In October 1942, the questions of identity and loyalty that feature so strongly in Szerb’s fiction took a new and urgent form. A lifelong Catholic and a sincere if somewhat free-thinking Christian, he found himself reclassified as a Jew (by descent) and therefore an alien in the land of his birth. Religious affiliation was no longer a defence. Now it was his turn to choose: between living out the role he had been so cruelly allotted, and the chance to flee. At first he simply clung to hope, while his scholarly works were banned, and Oliver, passed off as a translation from the English of a supposed A H Redcliff, sank without trace (his widow kept it in a drawer for the next twenty years). He lost the right to teach in his university; was summoned for periods of forced labour. Next came the yellow star and the ghetto. Ahead lay the death camps. He was presented with repeated opportunities to escape; someone arranged an academic post for him at Columbia University. Each time he sadly but firmly declined. Some of those close to him, such as the poet Agnes Nemes Nagy, thought he acted from naive optimism, misplaced idealism or the misguided notion that his fame as a scholar and writer gave him exemption; and those factors may have played some part. But there was also a real commitment to Hungary and to his work there (“How can I teach students who haven’t read their Vörösmarty?”); and, even more, an unshakeable loyalty to those he loved.

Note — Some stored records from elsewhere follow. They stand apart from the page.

According to DFT (r2SCAN), cubic Al2LaCa (Fm-3m) has a crystallographic density Dx of 3.63 g/cm3, an E_compound − E_competing phases of 107 meV/atom, a cohesive energy of 3.60 eV/atom and a total DOS at the Fermi energy of 0.65 per eV per atom. According to DFT (PBE), boron oxide-II has a V/N of 7.7 Å³ per atom. In the lab, B2O3 (P3121) shows a volume of 9.05 Å³/atom (diffraction). At the r2SCAN+U fit to orders level, monoclinic Fe2OF3 (P21) shows a magnon bandwidth from energy mapping of 88 meV, a Weiss temperature θ from a fit to spin-configuration energies of -561 K, a magnon speed from a fit to the energies of magnetic configurations of 12.4 km s⁻¹ and a mean-field Néel temperature T_N from energy mapping of 707 K. At the DFT (PBE) level, orthorhombic ZnRhCe (Pnma) shows a net magnetic moment μ of 0.00 μ_B/atom. At the r2SCAN+rVV10 level, monoclinic Hg2BiTlS4 (P2/c) shows a V/N of 25.8 Å³ per atom. At the hybrid DFT (HSE06) level, monoclinic AuLu8Li7O16 (Pm) shows a heat of formation of -2.90 eV/atom. According to DFT (r2SCAN), Ba2GdTaO6 (I4/m) has a −ΔE_rxn for CO2 uptake of 1.78 eV per molecule and a relative mass taken up as CO2 in the first step of 7.2 %. At the DFT (PBE) level, KLiAlF5 (C2/c) shows a V/N of 13.5 Å³ per atom. At the r2SCAN+rVV10 level, rhombohedral sodium stannate trihydrate (R-3) shows a crystallographic density Dx of 3.19 g/cm3, an E_compound − E_competing phases of 9 meV/atom and a cohesive energy of 3.91 eV/atom. As measured, it has a density of 3 g/cm³ (hexagonal, single crystal). According to DFT (PBE), cubic manganese disulfide (Pa-3) has a V/N of 14.0 Å³ per atom. According to DFT (r2SCAN), trigonal LuLi2KO3 (P3m1) has a net magnetic moment μ of 0.00 μ_B/atom. At the hybrid DFT (HSE06) level, rhombohedral HgBaS2 (R-3m) shows a calculated minimum direct band gap of 3.98 eV.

DFT results

half-Heusler MgNiSb (space group F-43m) by r2SCAN => D(E_F) 0.48 per eV per atom
Ag2 Au2 Zn7 (space group C2/m) by r2SCAN => D(E_F) 0.23 per eV per atom
SrLaAg2 (space group Fm-3m) by r2SCAN => D(E_F) 0.80 per eV per atom
Cu1 Ni2 Zn9 (space group P-1) by r2SCAN => D(E_F) 0.24 per eV per atom
In2 Pd5 Ti1 (space group I4/mmm) by r2SCAN => D(E_F) 0.26 per eV per atom
La3 Pt1 Sb1 (space group Pnma) by r²SCAN+rVV10 => D(E_F) 0.68 per eV per atom
Ag1 Ti8 Zn3 (space group P4/mmm) by r2SCAN => D(E_F) 0.78 per eV per atom
Co1 N2 Se2 (space group C2/m) by r²SCAN+rVV10 => D(E_F) 0.40 per eV per atom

First-principles data

formula  symmetry  case  method  remark  result
Ga2SSe2  I41md  -  HSE  -  calculated lowest direct band-gap energy E_dir 2.844 eV
SnHgS2  P-3m1  -  PET-OMAD-S (machine-learned potential)  -  bulk modulus B_0 26 GPa
dimanganese nitride (Mn2N)  P63/mmc  -  LAK  -  mean atomic volume 8.9 Å³/atom
La4AlGa3  Cm  -  GGA-PBEsol  -  wavenumber of the lowest-lying optical phonon at the Brillouin zone centre (negative if imaginary) 62.78 cm⁻¹
In3GaSb4  I-42m  -  PBE0-1/3  -  calculated lowest direct band-gap energy E_dir 1.434 eV
B2Al4AsSb5  P3m1  +4.5% shear strain between [0001] and [1-100]  r²SCAN  -  wavenumber of the lowest-lying optical phonon at the Brillouin zone centre (negative if imaginary) 34.24 cm⁻¹
FeCo3Mn4  Im-3m  -  PET-OMat-S (machine-learned potential)  -  bulk modulus B_0 153 GPa
MoPt2-type VNi2  -  +2% uniaxial strain along [001]  HSE  -  N(E) within ~0.2 eV of E_F 0.592 states/eV per atom; average Fermi velocity 5.034 10⁵ m/s; E(ε) − E(0) 3.219 meV atom⁻¹; uniaxial stress σ (positive in tension) 4.649 GPa
CrB-type molybdenum monoboride  -  -1.6% biaxial strain in the (001) plane  revTPSS  -  N(E) within ~0.2 eV of E_F 0.423 states/eV per atom; average Fermi velocity 6.107 10⁵ m/s
Mg2TaPt3  P4/mmm  -  r²SCAN  -  electrical resistivity at 300 K 10.2 μΩ·cm
Hf3ZrC  Pm-3m  -  r²SCAN  without LO-TO splitting  highest Γ-point phonon frequency 488 cm⁻¹
Ca4Ag3AuP4  Imm2  -  PET-MAD-S 1.6 (machine-learned potential)  -  bulk modulus B_0 65 GPa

Simulation summary

r²SCAN+D3(BJ) predicts that tetragonal BiOBr (P4/nmm, #129) (under uniaxial strain of +1.5% in the [100] direction) has a volume per atom of 21.0 A^3/atom. When unstrained BiOBr (P4/nmm) is measured, the volume is 20.64 Å³/atom (diffraction).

Simulation summary

MgLa<sub>2</sub>Y (space group P4mm, #99), neutral La<sub>Mg</sub>, 32-atom simulation cell by GGA-PBEsol => D(E) averaged from about 0.4 eV below to about 0.4 eV above E<sub>F</sub> 1.298 states/eV per atom
(110) La<sub>3</sub>Ni<sub>2</sub>Si<sub>3</sub> surface (space group Cmcm, #63), 7.6 Å thick by HSE => D(E) averaged from about 0.2 eV below to about 0.2 eV above E<sub>F</sub> 0.506 states/eV per atom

## BaCuZnIn in R3m
PET-OMAD-S (machine-learned potential) results
mean atomic volume: 25.5 Å³/atom

## V-Mn-Ga compound VMnGa in #107
LDA results
mean atomic volume: 12.0 Å³/atom

## titanium tungsten tantalum carbide TiWTaC3 in #156
N12 results
mean atomic volume: 10.1 Å³/atom

## palladium germanide Pd2Ge in #129
PBEsol results
mean atomic volume: 15.1 Å³/atom

## AsCuSe in #164
HISS+SOC results
mean atomic volume: 21.4 Å³/atom
experiment: AsCuSe (Pbcn): volume = 21.29 Å³/atom (diffraction)

## Mg-Al compound Mg2Al in #194
PBEsol+D3 results
mean atomic volume: 19.5 Å³/atom

## tantalum ruthenium nitride TaRuN2 in #51
optB86b-vdW results
mean atomic volume: 10.2 Å³/atom

## Sr2CaWO6 in C2/m
r²SCAN-L results
mean atomic volume: 14.0 Å³/atom
experiment: Sr2CaWO6 (P21/c): volume = 13.84 Å³/atom (293 K, diffraction)

## zirconium nickel silicide ZrNi2Si2 in #139
PET-OMAD-S (machine-learned potential) results
mean atomic volume: 13.4 Å³/atom
experiment: volume = 13.61 Å³/atom (diffraction)

## Ge2S3Se in #164
rVV10 results
mean atomic volume: 21.3 Å³/atom

## Al2Ga2N3P in #35
r²SCAN results
mean atomic volume: 13.0 Å³/atom

## magnesium monosulfide in #136
PBEsol results
mean atomic volume: 23.5 Å³/atom
experiment: MgS (Fm-3m): volume = 17.61 Å³/atom (diffraction)

## barium metatantalate in #162, +0.8% biaxial strain in the (0001) plane
PBEsol results
mean atomic volume: 15.5 Å³/atom

## V2S in P4/nmm
vdW-DF3-opt1 results
mean atomic volume: 13.8 Å³/atom

## iridium selenide Ir3Se8 in #148
r²SCAN results
mean atomic volume: 19.8 Å³/atom

## CaFeMnGe2 in I-4m2
PBEsol results
mean atomic volume: 16.2 Å³/atom

## La-Pd-Hg-Ga compound LaPdHgGa2 in #22
r²SCAN+SOC results
mean atomic volume: 20.9 Å³/atom

## M-yttrium orthotantalate, at 3 GPa
HSE06 results
mean atomic volume: 12.0 Å³/atom
experiment: YTaO4 (P2/c) at ambient pressure: volume = 12.21 Å³/atom (diffraction)

## cadmium lead fluoride CdPbF6 in #148
HSE06 results
remark: doubtful: it relaxed to a cell whose proportions differ from the given one's by over 8%
mean atomic volume: 17.8 Å³/atom

## SbSiTe3 in #148
LDA results
mean atomic volume: 30.8 Å³/atom

## calcium palladium silicide Ca2Pd3Si in #166
HSE06 results
mean atomic volume: 18.4 Å³/atom

## MgCdTe2 in P4/mmm
PET-OMAD-S (machine-learned potential) results
mean atomic volume: 26.4 Å³/atom

## CuHfPSi in #129
LDA results
mean atomic volume: 14.3 Å³/atom

## InGa3NAs3 in Pm, +2% biaxial strain in the (010) plane
HSE06 results
mean atomic volume: 21.3 Å³/atom

## yttrium bismuth oxide YBiO3 in #161
LAK results
mean atomic volume: 16.5 Å³/atom

## D019 InNi3
PBEsol results
mean atomic volume: 12.5 Å³/atom

## Al2As4Ga5Sb3 in #160, -1% biaxial strain in the (10-10) plane
SevenNet-0 (machine-learned potential) results
mean atomic volume: 26.0 Å³/atom

## perovskite potassium tantalum oxide, -2.4% uniaxial strain along [001]
PBEsol results
mean atomic volume: 12.4 Å³/atom
experiment: unstrained KTaO3 (Pm-3m): volume = 12.69 Å³/atom (298 K, diffraction)

## francium potassium iodide FrKI2 in #166, -1.5% biaxial strain in the (0001) plane
PET-MAD-S 1.6 (machine-learned potential) results
mean atomic volume: 52.8 Å³/atom

## cadmium manganese telluride Cd2MnTe3 in #186
MACE-MPA-0 (machine-learned potential) results
remark: not the ground state
mean atomic volume: 35.7 Å³/atom

## β-trisilicon tetranitride in #176
vdW-DF3-opt2 results
mean atomic volume: 10.6 Å³/atom
experiment: volume = 10.40 Å³/atom (295 K, diffraction)

## K2NaSb in F-43m
LDA results
mean atomic volume: 30.5 Å³/atom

According to r2SCAN ΔSCF on r2SCAN+rVV10 geometries, a surface Si atom (bonded to 3 Si, and to Cl of the adsorbate; 0.3 Å below the adsorbate-free surface's top heavy atom; one of 2 alike) beside reacted PCl3 (split into P (on Si) and 3 × Cl (on Si)) on adsorbate-free Si(100) with buckled Si-Si dimers in a p(2×2) arrangement (coverage 0.85 per nm²) (remark: its lab check passed, but had no case like this; other products may be lower) has a core-level Si 2p3/2 binding energy (from the vacuum level of the adsorbate-free surface, calibrated to one measured line) of 105.09 eV, a core-level Si 2p3/2 binding-energy shift (relative to the substrate's own line) of 0.84 eV, an initial-state part of the Si 2p3/2 shift (relative to the substrate's own line) of 0.61 eV and a final-state (screening) part of the Si 2p3/2 shift (relative to the substrate's own line) of 0.23 eV.

At the HSE06 ΔSCF on r2SCAN+rVV10 geometries level, a Si atom (in H4NSi; bonded to 2 H and N, and to O of the surface) of the adsorbed product of the step O-SiH2(NEt2)* + NH3 → O-SiH2(NH2)* + HNEt2 (earlier: SiH2(NEt2)2 binds at O-H and loses NEt2 as HNEt2) on hydroxylated α-cristobalite SiO2(101) (single silanols, 4.9 OH/nm²) (coverage 0.61 per nm²) (remark: its lab check passed, but had no case like this; the product may have lower forms) shows a core-level Si 2p3/2 binding energy (from the vacuum level of the adsorbate-free surface, calibrated to one measured line) of 107.71 eV and a core-level Si 2p3/2 binding-energy shift (relative to the substrate's own line) of -0.98 eV.

At the RPBE ΔSCF on r2SCAN+rVV10 geometries level, a surface Si atom (bonded to 4 Ni, and to O and Ru of the adsorbate; 0.2 Å above the adsorbate-free surface's top heavy atom) beside reacted RuO4 (split into O3Ru (on Ni and Si) and O (on Si)) on bare NiSi(010), in the setting Pnma, whose b is the shortest axis (coverage 0.89 per nm²) (remark: its lab check passed, but had no case like this; the thin slab distorts; the surface is metastable, as it has a lower form; other products may be lower) shows a core-level Si 2p3/2 binding energy (from the Fermi level, calibrated to one measured line) of 99.71 eV and a core-level Si 2p3/2 binding-energy shift (relative to the substrate's own line) of 0.03 eV.

At the r2SCAN ΔSCF on r2SCAN+rVV10 geometries level, a surface Si atom (bonded to 3 N, and to O of the adsorbate; 2.3 Å below the adsorbate-free surface's top heavy atom) beside reacted Mo(CO)6 (turned into C6H2MoNO6 (with NH2 from the slab, on Si)) on amorphous Si3N4 with areal densities of 4.3 × 10¹⁴ NH2/cm² and 4.3 × 10¹⁴ NH/cm² (coverage 0.86 per nm²) (remark: its lab check passed, but had no case like this; one small patch, and a learned potential made the glass; the surface is metastable, as it has a lower form; other products may be lower) shows a core-level Si 2p3/2 binding energy (from the vacuum level of the adsorbate-free surface, calibrated to one measured line) of 105.46 eV, a core-level Si 2p3/2 binding-energy shift (relative to the substrate's own line) of 0.23 eV, an initial-state part of the Si 2p3/2 shift (relative to the substrate's own line) of 0.11 eV and a final-state (screening) part of the Si 2p3/2 shift (relative to the substrate's own line) of 0.12 eV.

According to PBEsol ΔSCF on r2SCAN+rVV10 geometries, a surface Si atom (bonded to 3 Co, and to N of the adsorbate; 0.1 Å above the adsorbate-free surface's top heavy atom) beside intact adsorbed ZrCp(NMe2)3 on bare CoSi2(111), ending in a Si-Co-Si trilayer (coverage 0.91 per nm²) (remark: its lab check passed, but had no case like this) has a core-level Si 2p3/2 binding energy (from the Fermi level, calibrated to one measured line) of 99.55 eV and a core-level Si 2p3/2 binding-energy shift (relative to the substrate's own line) of -0.03 eV.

{"formula": "wurtzite boron nitride", "case": "-1.2% biaxial strain in the (0001) plane", "xc": "revPBE+D3", "remark": "without LO-TO splitting", "highest zone-center phonon frequency [cm⁻¹]": 1137, "experiment": "unstrained BN (hexagonal, AA' stacking, P63/mmc): highest zone-centre phonon = 1366 cm⁻¹ (Raman spectroscopy)"}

DFT results

Within HSE06@PBE, WMoSe4 (Pm) is found to have a calculated energy gap of 1.26 eV. As measured, Mo0.5W0.5Se2 (monolayer, P63/mmc) has an optical gap of 1.63 eV (monolayer, 12 K, photoluminescence). Ga4PN3 (P-43m) was studied in PBEsol+D3(BJ), where its calculated energy gap equals 0.00 eV.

TbH2O2Cl (P21/m) was studied in HLE17 (remark: not the ground state), where its maximum atom-resolved spin moment equals 5.638 Bohr magnetons. La4SbN2 (Cmcm) was studied in HSE06 hybrid DFT, where its N(E) within ~0.4 eV of EF equals 0.462 states/eV per atom. Within HSE06 hybrid DFT, IrPrGe (Pnma) is found to have a N(E) within ~0.4 eV of EF of 0.190 states/eV per atom, a degree of spin polarisation around EF of -0.34 % and a maximum atom-resolved spin moment of 1.992 Bohr magnetons. Within DFT (PBEsol), the (101) surface of Ti4CuBi2 (I4/mcm) (10.9 Å film) is found to have a N(E) within ~0.2 eV of EF of 1.368 states/eV per atom. Within DFT (PBEsol), Sn3Cu4SiP8 (C2) is found to have a volume per atom of 20 Å³/atom. WV3Zr2 (R-3m) was studied in vdW-DF-C09, where its N(E) within ~0.4 eV of EF equals 1.378 states/eV per atom. Within r2SCAN-L, a sheet of In3Se4 (R-3m) (2 layers) is found to have a N(E) within ~0.2 eV of EF of 0.171 states/eV per atom. The neutral point defect K_i in Cr2GaKO8 (C2/m) (36-atom cell) was studied in HSE06 hybrid DFT, where its calculated largest Eg near the Fermi energy equals 2.414 eV, its calculated HOMO-LUMO gap equals 0.647 eV and its M_tot per cell equals 1 Bohr magnetons. rock-salt GaP (Fm-3m) was studied in r2SCAN meta-GGA, where its N(E) within ~0.4 eV of EF equals 0.423 states/eV per atom. The (11-20) surface of Zr2ZnN (R-3m) (9.8 Å film) was studied in r2SCAN+SOC, where its work function equals 3.2 eV. The (10-10) surface of Ti3Mo3Al2 (R32) (6.1 Å film) was studied in HISS, where its work function equals 4.0 eV. The (110) face of Zn3NiZr4 (P4/mmm) (11.5 Å film) was studied in HSE06 hybrid DFT, where its work function equals 4.1 eV.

Calculations on TaWS$_3$Te (P3m1, No. 156) (+3% uniaxial strain along [1-100], other dimensions held) with r2SCAN+D3(BJ) yield a minimum optical phonon frequency ω$_{min}$ at the Γ point (imaginary modes negative) of 21.50 1/cm.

First-principles data

diffusion of the Si self-interstitial along the Σ5 (210)[001] symmetric tilt grain boundary in fluorite NiSi2 | GGA-PBEsol (remark: not checked against measurements; the defect's lowest form includes an antisite, and might come apart) | defect segregation energy, E_seg, from the NiSi₂ bulk to the boundary (negative for attraction): -3.60 eV
diffusion of the Ni self-interstitial along the coincidence interface of Si-terminated NiSi2(111) with Si-terminated 3C-SiC(111), matched at 9:13 surface cells, rotated by 13.9°, SiC strained by 2.9% and 2.9% | r²SCAN (remark: this method missed its lab check; an idealized interface; the defect's lowest form includes an antisite, and might come apart) | defect segregation energy, E_seg, from the NiSi₂ bulk to the boundary (negative for attraction): -1.60 eV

DFT results

When the complex formed by a scandium-for-hafnium substitution and a tantalum-for-hafnium substitution in ferroelectric orthorhombic HfO2 is calculated with HSE06 (remark: some electrons of Sc_Hf–Ta_Hf(-4) may be the host's own), the defect magnetic moment μ in the q = -4 state is 0 μB.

GFN1-xTB (tight binding) gives ordered Si<sub>0.5</sub>Ge<sub>0.5</sub> (R-3m) a volume of 23 Å³ per atom.

LDA gives ordered Sn<sub>0.125</sub>Si<sub>0.875</sub> (R3) (remark: without LO-TO splitting) a highest zone-center phonon of 475 cm⁻¹.

revPBE gives tin (Sn) (Pmmn) (remark: doubtful: it includes the strain energy of another functional's geometry) an energy relative to the Pm-3m structure of -37.78 meV/atom.

PBEsol predicts that WSe3 (P4/ncc) (remark: without LO-TO splitting) has a highest zone-center phonon of 344 cm⁻¹.

MACE-MPA-0 (machine-learned potential) predicts that AlInO<sub>3</sub> (R3c) has a bulk modulus of 167 GPa.

PBE gives Zn<sub>5</sub>S<sub>2</sub>Se<sub>2</sub>Te (I-4m2) a computed band gap of 1.0 eV.

PW91 predicts that AuCuSnBi (P3m1) has a computed band gap of 0.0 eV.

PBEsol predicts that a free-standing 2D crystal of titanium tribromide (TiBr<sub>3</sub>) (-1.5% uniaxial strain along the shortest lattice vector) has a transverse strain in the plane of 0.356 %.

LDA predicts that In2YAlN4 (P1) (remark: doubtful) has a hole mass (harmonic mean over directions) of 1.592 m_e.

PET-OMAD-S (machine-learned potential) predicts that ordered In<sub>0.4</sub>Al<sub>0.6</sub>N (R-3m) (under biaxial strain of -1.2% in the (0001) plane) has a volume of 10 Å³ per atom.

PBE+D3 predicts that Li<sub>3</sub>Zn (Fm-3m) has a density of states within about 0.2 eV of the Fermi level of 0.435 states/eV per atom, a mean Fermi velocity of 7.720 10⁵ m/s, a shear modulus (Hill average) of 9.14 GPa, a Young's modulus (Hill average) of 24.08 GPa, an elastic constant C11 of 25.66 GPa and an elastic constant C12 of 20.25 GPa.

HSE06+D3(BJ) gives a free-standing 2D crystal of PbSnI<sub>6</sub> (ε<sub>biax</sub> = +1.2% in plane) an ionization energy of 6.8 eV.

Simulation summary

Al replacing Si at the Σ5 (310) symmetric tilt boundary about [001] in fluorite-structured CoSi2, 1 solute atom per 0.89 nm²; DFT-PBEsol (remark: not checked against measurements); minimum segregation energy over all sites, relative to a substitutional site in bulk CoSi2 (negative if bound) -0.57 eV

At the PBEsol level, tetragonal ordered Na0.5Li0.5H in P4/mmm, #123 ((001) biaxial strain, ε = -1%) shows a volume of 11 Å³ per atom.

At the SevenNet-l3i5 (machine-learned potential) level, monoclinic K2PbSnO3 in C2, #5 ((001) biaxial strain, ε = +2%) shows an energy relative to the unstrained cell of 1.801 meV/atom and a mean in-plane stress, positive in tension of 0.615 GPa.

At the rSCAN level, monoclinic SiCO4 in P2_1, #4 shows a formation energy of -2.0 eV per atom.

According to MS2, hexagonal TaWCo6 in P-6m2, #187 (uniaxial strain ε = -3% along [0001]) has a calculated band gap of 0.0 eV.

According to PBEsol, monoclinic ordered Sc0.5In0.5N in Cm, #8 (uniaxial strain ε = -1.2% along [100]) has a longest distance from In to its first shell of neighbours of 2.341 Å and a mean transverse strain of 0.357 %.

At the r²SCAN level, a sheet of Ge2SSe shows an electron affinity of 3.3 eV.

Experimentally, RbCl (Fm-3m) has a volume of 35.60 Å³/atom (diffraction). According to PBEsol, B2 rubidium chloride has a volume of 29 Å³ per atom.

At the r²SCAN level, hexagonal K5CuSe3 in P-62m, #189 (remark: doubtful) shows a hole mass (harmonic mean over directions) of 4.964 m_e.

According to LDA, L12 TiPt3 in Pm-3m, #221 has an elastic constant C44 of 162.5 GPa, a Poisson's ratio (Hill average) of 0.301, a longitudinal speed of sound in a polycrystal of 5.034 km/s, a transverse speed of sound in a polycrystal of 2.687 km/s and an elastic Debye temperature of 366.2 K.

According to PBE+D3(BJ), monoclinic ZrCl4 (zirconium(IV) chloride) in P2/c, #13 (remark: doubtful) has an electron effective mass of 3.16 electron masses.

Measurements on GaP (cubic, F-43m) find a bulk modulus of 89 GPa. At the LDA level, hexagonal GaP (gallium(III) phosphide) in P6_3/mmc, #194 shows a bulk modulus of 45 GPa.

According to PBE, rhombohedral Li2NbPO6 in R3, #146 has a calculated smallest direct gap of 3.288 eV.

According to r²SCAN, a two-dimensional crystal of BN (boron nitride) has an electron affinity of 0.8 eV.

According to rigid-ion Morse (force field), tetragonal ordered Mg0.5Zn0.5O in P-4m2, #115 ((001) biaxial strain, ε = -2%) has a volume of 12 Å³ per atom.

At the LDA level, trigonal ordered Si0.5Ge0.25Sn0.25 in P3m1, #156 (uniaxial strain ε = +0.8% along [11-20]) shows a density of states within about 0.2 eV of the Fermi level of 0.067 states/eV per atom.

Experimentally, Co (Fm-3m) has a saturation moment per atom of 1.7 μB (fcc, bulk phase value). At the LDA level, β-cobalt shows a magnetic moment of 1.6 μB per atom.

In 1944 he was officially granted permission to emigrate, but stayed because the Arrow Cross threatened reprisals against his wife. Similarly, just weeks before his horrific death in January 1945, he rejected help because his younger brother was in the same camp. On another occasion, he simply refused to leave if it meant abandoning his old colleagues and friends Gábor Halász and György Sárközy. (It made no difference. They survived not much longer than he did.) Friends wrote of the ‘mood of resignation’ that came over him, and the way he continued to put others first, to think of their needs when his own prospects were becoming so dark. It is impossible not to connect these attitudes with the values enshrined in his books, not least Oliver VII. Indeed, almost all the qualities that made Antal Szerb such a remarkable human being seem to find expression in his radiantly benign last novel.